▸ **Task**:
Use the text below on PhD entry requirements and fees to answer these questions.
(a) What Writing score is required in the Pearson Test of English?
(b) How much is the tuition fee per year for Home (UK) students?
(c) On which index does Royal Holloway base its right to increase all postgraduate tuition fees annually?

The scores we require
- IELTS: 6.5 overall. Writing 7.0. No other subscore lower than 5.5.
- Pearson Test of English: 61 overall. Writing 69. No other subscore lower than 51.
- Trinity College London Integrated Skills in English (ISE): ISE III.
- Cambridge English: Advanced (CAE) grade C.
- TOEFL ib: 88 overall, with Reading 18 Listening 17 Speaking 20 Writing 26.
Country-specific requirements
For more information about country-specific entry requirements for your country please see here .
Many of our PhD graduates have gone on to successful academic careers in tertiary and secondary education. Others have obtained posts at the British Library, Shakespeare’s Globe and a wide variety of museum, curation and arts management projects. Some practice-based graduates now work in Creative Writing posts in academic institutions, and many have published successful (and in many cases award-winning) novels and books of poetry.
Fees & funding
Home (UK) students tuition fee per year*: £4,786
EU and international students tuition fee per year**: £23,400
Other essential costs***: There are no individual costs greater than £50 per item.
…How do I pay for it? Find out more about funding options, including loans, grants, scholarships and bursaries.
* and ** These tuition fees apply to students enrolled on a full-time basis in the academic year 2024/25.
* Please note that for research courses, we adopt the minimum fee level recommended by the UK Research Councils for the Home tuition fee. Each year, the fee level is adjusted in line with inflation (currently, the measure used is the Treasury GDP deflator). Fees displayed here are therefore subject to change and are usually confirmed in the spring of the year of entry. For more information on the Research Council Indicative Fee please see the UKRI website.
** This figure is the fee for EU and international students starting a degree in the academic year 2024/25.
Royal Holloway reserves the right to increase all postgraduate tuition fees annually, based on the UK’s Retail Price Index (RPI). Please therefore be aware that tuition fees can rise during your degree (if longer than one year’s duration), and that this also means that the overall cost of studying the course part-time will be slightly higher than studying it full-time in one year. For further information, please see our terms and conditions .

▸ **Collected data**:
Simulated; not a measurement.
{"material": "I-42m Ag₂ZnSnS₄(110) on Pmn2₁ Cu₂CdSiS₄(010)", "family": "junctions of semiconductors and insulators", "design": {"substrate": "Cu2CdSiS4", "film": "Ag2ZnSnS4", "fit": 1}, "method": "One abrupt interface between two stoichiometric slabs in vacuum, at 0 K, with the film strained to the substrate. Indices are on the axes of each space group's standard setting. Each crystal was relaxed beforehand in r²SCAN+rVV10 in VASP. The learned potential PET-MAD ranked its faces and endings, and with D3 chose the arrangement, and but for magnetic metals and some other magnets set the film's thinning and inner displacements and each slab's far face, which DFT holds as they are. r²SCAN+rVV10 in our DFT code (PAW, 480 eV, dipole correction) relaxed up to 6 Å on each side of the interface, and the same atoms of each slab alone, for up to three pairs of endings. The values are those of the pair with the highest work of separation less the cost of its two cuts, which is the potential's less what the bare slabs gain in DFT. Band edges are those of the unstrained bulk crystals in HSE06, plus any spin–orbit shift from r²SCAN in VASP, lined up by the atoms' potentials in each slab's middle, and followed to the interface along any field there.", "check_against_measurements": {"summary": "The valence offsets were compared with published measurements on 103 pairs, whatever face was measured, and the conduction offsets on 40, many of them derived from measured gaps. They were 0.91 and 0.93 eV off (root mean square). Half of the valence offsets were within 0.38 eV, but 19 missed by over 1 eV, and the worst by 3.9 eV. Sorted afterwards, those with a face that is said to be made neutral by a partly filled plane, or with a warning of a field, did no better than predicting no change, and those with a gap of over 6 eV were about 1.2 eV off. The work and the dipole are unchecked. About a fifth of the library was added after this comparison: most of its magnets, ordered alloys and semimetals, every crystal of over 24 atoms, and those with Pr, Nd or a noble gas.", "properties": {"valence offset": {"bar": "missed, with a mean error in a change of 0.92 eV, against a bar of 0.35 and 1.76 for predicting no change", "least_change_taken_as_resolved": "0.95 eV"}, "conduction offset": {"bar": "missed, with a mean error in a change of 0.70 eV, against a bar of 0.35 and 1.42 for predicting no change", "least_change_taken_as_resolved": "0.95 eV"}}}, "known_limit": "Our DFT code often warns that a k-mesh, which is shifted off Γ, lacks the crystal's symmetry. For 107 bulk crystals with that warning, the HSE06 gaps were within 0.1 eV of VASP's. Its effect on the slabs is untested.", "warnings": ["Nothing tests how far the two crystals would react in time, or whether this interface could be grown. Other faces, endings or oxygen contents can give very different values."], "caution": "Some of these results are doubtful; see the notes after them.", "substrate": {"formula": "Cu2CdSiS4", "space_group": "Pmn2_1", "lattice_lengths_A": [7.579, 6.415, 6.223], "face": "(010)", "cells_in_the_ending": 1, "outer_planes_before_relaxing": "Cu₂S₂, SiS at 0.9 Å, CdS at 1.2 Å", "on_the_relaxed_bare_face": "each element's outermost atom lies at a depth of 0.0 Å for S, 0.7 Å for Cu, 1.0 Å for Si and 1.2 Å for Cd", "hse06_gap_eV": 2.36, "r2scan_rvv10_gap_without_spin_orbit_coupling_eV": 1.44, "spin_orbit_coupling_included": true, "bare_ionisation_energy_eV": 5.95, "bare_electron_affinity_eV": 3.59}, "film": {"formula": "Ag2ZnSnS4", "space_group": "I-42m", "lattice_lengths_A": [5.451, 5.451, 12.152], "face": "(110)", "cells_in_the_ending": 1, "outer_planes_before_relaxing": "AgS, ZnSnS₂ at 2.0 Å (the cut goes through a plane of Ag₂S₂, and leaves it partly filled, with AgS)", "on_the_relaxed_bare_face": "each element's outermost atom lies at a depth of 0.0 Å for S, 0.9 Å for Ag, 2.0 Å for Sn and 2.6 Å for Zn", "note": "The lattice lengths are the unstrained crystal's, and the bare levels the strained film's.", "hse06_gap_eV": 1.32, "r2scan_rvv10_gap_without_spin_orbit_coupling_eV": 0.64, "spin_orbit_coupling_included": true, "bare_ionisation_energy_eV": 6.53, "bare_electron_affinity_eV": 5.21}, "fit": "2 cells of Ag₂ZnSnS₄(110) on 2 of Cu₂CdSiS₄(010), with [1-10] along [100], in 94.3 Å² and 224 atoms; the film is strained by +2.4% and −1.7% in the plane and −0.9% along its normal", "values": {"valence_offset_eV": -0.33, "conduction_offset_eV": -1.36, "work_of_separation_J_per_m2": 0.47, "shortest_distance_across_A": 2.27, "interface_dipole_eV": 0.25, "alignment": "staggered (type II), with the lower conduction edge in Ag₂ZnSnS₄ and the higher valence edge in Cu₂CdSiS₄"}, "standard_errors": {}, "definitions": {"valence_offset_eV": "The film's valence edge less the substrate's.", "conduction_offset_eV": "The film's conduction edge less the substrate's.", "work_of_separation_J_per_m2": "The energy to part the interface into two relaxed slabs, with the film still strained.", "shortest_distance_across_A": "The shortest distance between an atom of the substrate and one of the film.", "interface_dipole_eV": "How far joining raises the film's levels against the substrate's, from where a common vacuum level puts them."}, "search": ["the learned potential PET-MAD, with D3's dispersion, relaxed 32 placings, and has a work of separation of 0.47 J/m² for this one", "Cu₂CdSiS₄ ends, before relaxing and in one cell of its face, in Cu₂S₂, SiS at 0.9 Å, CdS at 1.2 Å", "Ag₂ZnSnS₄ ends, before relaxing and in one cell of its face, in AgS, ZnSnS₂ at 2.0 Å (the cut goes through a plane of Ag₂S₂, and leaves it partly filled, with AgS)"], "other_endings": [], "bonding": "shortest distance across 2.27 Å (S–Cu, the film's atom first); contacts within 1.17 times their covalent radii and 0.7 Å of both atoms' shortest: S–Cu 2.1 per nm² at 2.27 Å, Ag–S 2.1 per nm² at 2.54–2.73 Å, Ag–Cd 1.1 per nm² at 3.06 Å", "structure": {"cell_A": [[0.0, 7.579, 0.0], [-12.447, 0.0, 0.0], [0.0, 0.0, 64.0]], "symbols": "S S Cu Cu S Si Cd S S Cd Si S Cu Cu S S S S Cu Cu S Si Cd S S Cd Si S Cu Cu S S S S Cu Cu S Si Cd S S Cd Si S Cu Cu S S S S Cu Cu S Si Cd S S Cd Si S Cu Cu S S S S Cu Cu S Si Cd S S Cd Si S Cu Cu S S S S Cu Cu S Si Cd S S Cd Si S Cu Cu S S S S Cu Cu S Si Cd S S Cd Si S Cu Cu S S S S Cu Cu S Si Cd S S Cd Si S Cu Cu S S S Ag Zn Sn S S S Ag Ag S Zn Sn S S S Ag Ag S Zn Sn S S S Ag Ag S Zn Sn S S S Ag Ag S Zn Sn S S S Ag Ag S Zn Sn S S Ag S S Ag Zn Sn S S S Ag Ag S Zn Sn S S S Ag Ag S Zn Sn S S S Ag Ag S Zn Sn S S S Ag Ag S Zn Sn S S S Ag Ag S Zn Sn S S Ag S", "substrate_atoms": 128, "positions_from_the_learned_potential_A": [[-5.41, 1.71, 7.68], [-5.4, 5.88, 7.68], [-3.33, 1.84, 8.43], [-3.33, 5.73, 8.43], [-2.08, 7.58, 8.43], [-6.16, 0.0, 8.7], [-6.11, 3.8, 8.94], [-2.46, 3.79, 9.09], [-5.64, 0.0, 10.81], [-3.09, 0.0, 10.84], [-3.07, 3.79, 11.15], [-5.2, 3.79, 11.32], [-12.44, 1.86, 12.0], [-12.44, 5.73, 12.0], [-2.26, 2.07, 12.13], [-2.26, 5.52, 12.13], [-5.38, 1.7, 14.15], [-5.38, 5.88, 14.15], [-3.11, 1.91, 14.26], [-3.11, 5.67, 14.26], [-2.09, 0.0, 14.99], [-6.18, 0.0, 15.18], [-6.2, 3.79, 15.36], [-2.52, 3.79, 15.44], [-5.63, 0.0, 17.25], [-3.09, 0.0, 17.32], [-3.07, 3.79, 17.5], [-5.2, 3.79, 17.69], [-0.0, 1.88, 18.42], [-0.0, 5.7, 18.42], [-2.27, 2.09, 18.53], [-2.27, 5.49, 18.53], [-5.38, 1.7, 20.57], [-5.38, 5.88, 20.57], [-3.11, 1.91, 20.68], [-3.11, 5.67, 20.68], [-2.09, 0.0, 21.41], [-6.18, 0.0, 21.59], [-6.2, 3.79, 21.78], [-2.52, 3.79, 21.85], [-5.63, 0.0, 23.66], [-3.09, 0.0, 23.73], [-3.07, 3.79, 23.92], [-5.2, 3.79, 24.1], [-0.0, 1.88, 24.84], [-0.0, 5.7, 24.84], [-2.27, 2.09, 24.94], [-2.27, 5.49, 24.94], [-5.37, 1.71, 26.97], [-5.37, 5.89, 26.97], [-3.1, 1.94, 27.1], [-3.11, 5.68, 27.08], [-2.11, 0.01, 27.83], [-6.17, 0.01, 27.99], [-6.22, 3.8, 28.18], [-2.49, 3.82, 28.23], [-5.62, 0.04, 30.06], [-3.07, 7.53, 30.2], [-3.03, 3.81, 30.3], [-5.18, 3.72, 30.5], [-0.08, 1.93, 30.67], [-0.09, 5.74, 31.42], [-2.21, 2.1, 31.3], [-2.34, 5.47, 31.45], [-11.63, 1.71, 7.68], [-11.63, 5.88, 7.68], [-9.55, 1.84, 8.43], [-9.55, 5.73, 8.43], [-8.31, 7.58, 8.43], [-12.38, 0.0, 8.7], [-12.33, 3.8, 8.94], [-8.68, 3.79, 9.09], [-11.86, 0.0, 10.81], [-9.31, 0.0, 10.84], [-9.29, 3.79, 11.15], [-11.42, 3.79, 11.32], [-6.21, 1.86, 12.0], [-6.21, 5.73, 12.0], [-8.49, 2.07, 12.13], [-8.49, 5.52, 12.13], [-11.61, 1.7, 14.15], [-11.61, 5.88, 14.15], [-9.34, 1.91, 14.26], [-9.34, 5.67, 14.26], [-8.31, 0.0, 14.99], [-12.4, 0.0, 15.18], [-12.43, 3.79, 15.36], [-8.74, 3.79, 15.44], [-11.85, 0.0, 17.25], [-9.32, 0.0, 17.32], [-9.29, 3.79, 17.5], [-11.43, 3.79, 17.69], [-6.23, 1.88, 18.42], [-6.23, 5.7, 18.42], [-8.49, 2.09, 18.53], [-8.49, 5.49, 18.53], [-11.61, 1.7, 20.57], [-11.61, 5.88, 20.57], [-9.34, 1.91, 20.68], [-9.34, 5.67, 20.68], [-8.31, 0.0, 21.41], [-12.4, 0.0, 21.59], [-12.43, 3.79, 21.78], [-8.74, 3.79, 21.85], [-11.85, 0.0, 23.66], [-9.32, 0.0, 23.73], [-9.29, 3.79, 23.92], [-11.43, 3.79, 24.1], [-6.23, 1.88, 24.84], [-6.23, 5.7, 24.84], [-8.49, 2.09, 24.94], [-8.49, 5.49, 24.94], [-11.61, 1.69, 26.97], [-11.6, 5.86, 26.97], [-9.34, 1.91, 27.09], [-9.32, 5.62, 27.11], [-8.3, 7.57, 27.76], [-12.42, 7.56, 27.97], [-12.39, 3.78, 28.24], [-8.76, 3.75, 28.29], [-11.84, 7.5, 30.03], [-9.28, 7.49, 30.08], [-9.29, 3.77, 30.39], [-11.43, 3.84, 30.61], [-6.26, 1.85, 31.42], [-6.35, 5.59, 30.64], [-8.54, 2.02, 31.4], [-8.44, 5.46, 31.36], [-5.45, 5.94, 56.32], [-3.68, 7.15, 55.43], [-0.82, 6.06, 53.73], [-6.67, 6.22, 54.35], [-1.9, 0.43, 54.15], [-1.99, 4.3, 54.48], [-11.52, 6.18, 52.3], [-3.53, 4.38, 52.47], [-3.68, 0.38, 52.29], [-5.4, 6.11, 52.25], [-6.78, 6.16, 50.38], [-0.56, 6.16, 50.38], [-1.99, 4.21, 50.37], [-1.99, 0.53, 50.37], [-5.37, 6.15, 48.52], [-3.67, 0.46, 48.47], [-3.67, 4.25, 48.46], [-11.59, 6.15, 48.42], [-0.56, 6.16, 46.56], [-6.79, 6.16, 46.56], [-1.99, 0.42, 46.55], [-1.99, 4.31, 46.55], [-11.59, 6.15, 44.7], [-3.67, 4.25, 44.64], [-3.67, 0.46, 44.64], [-5.37, 6.15, 44.6], [-6.78, 6.16, 42.74], [-0.56, 6.16, 42.74], [-1.99, 4.21, 42.73], [-1.99, 0.53, 42.73], [-5.37, 6.15, 40.88], [-3.67, 0.46, 40.82], [-3.67, 4.25, 40.82], [-11.59, 6.15, 40.78], [-0.56, 6.16, 38.92], [-6.79, 6.16, 38.92], [-1.99, 0.42, 38.91], [-1.99, 4.31, 38.91], [-11.56, 6.08, 37.11], [-3.65, 4.26, 36.93], [-3.55, 0.52, 36.82], [-5.4, 6.17, 36.91], [-0.82, 2.36,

▸ **Solution to this problem**:
(a) 69
(b) £4,786
(c) The UK's Retail Price Index (RPI)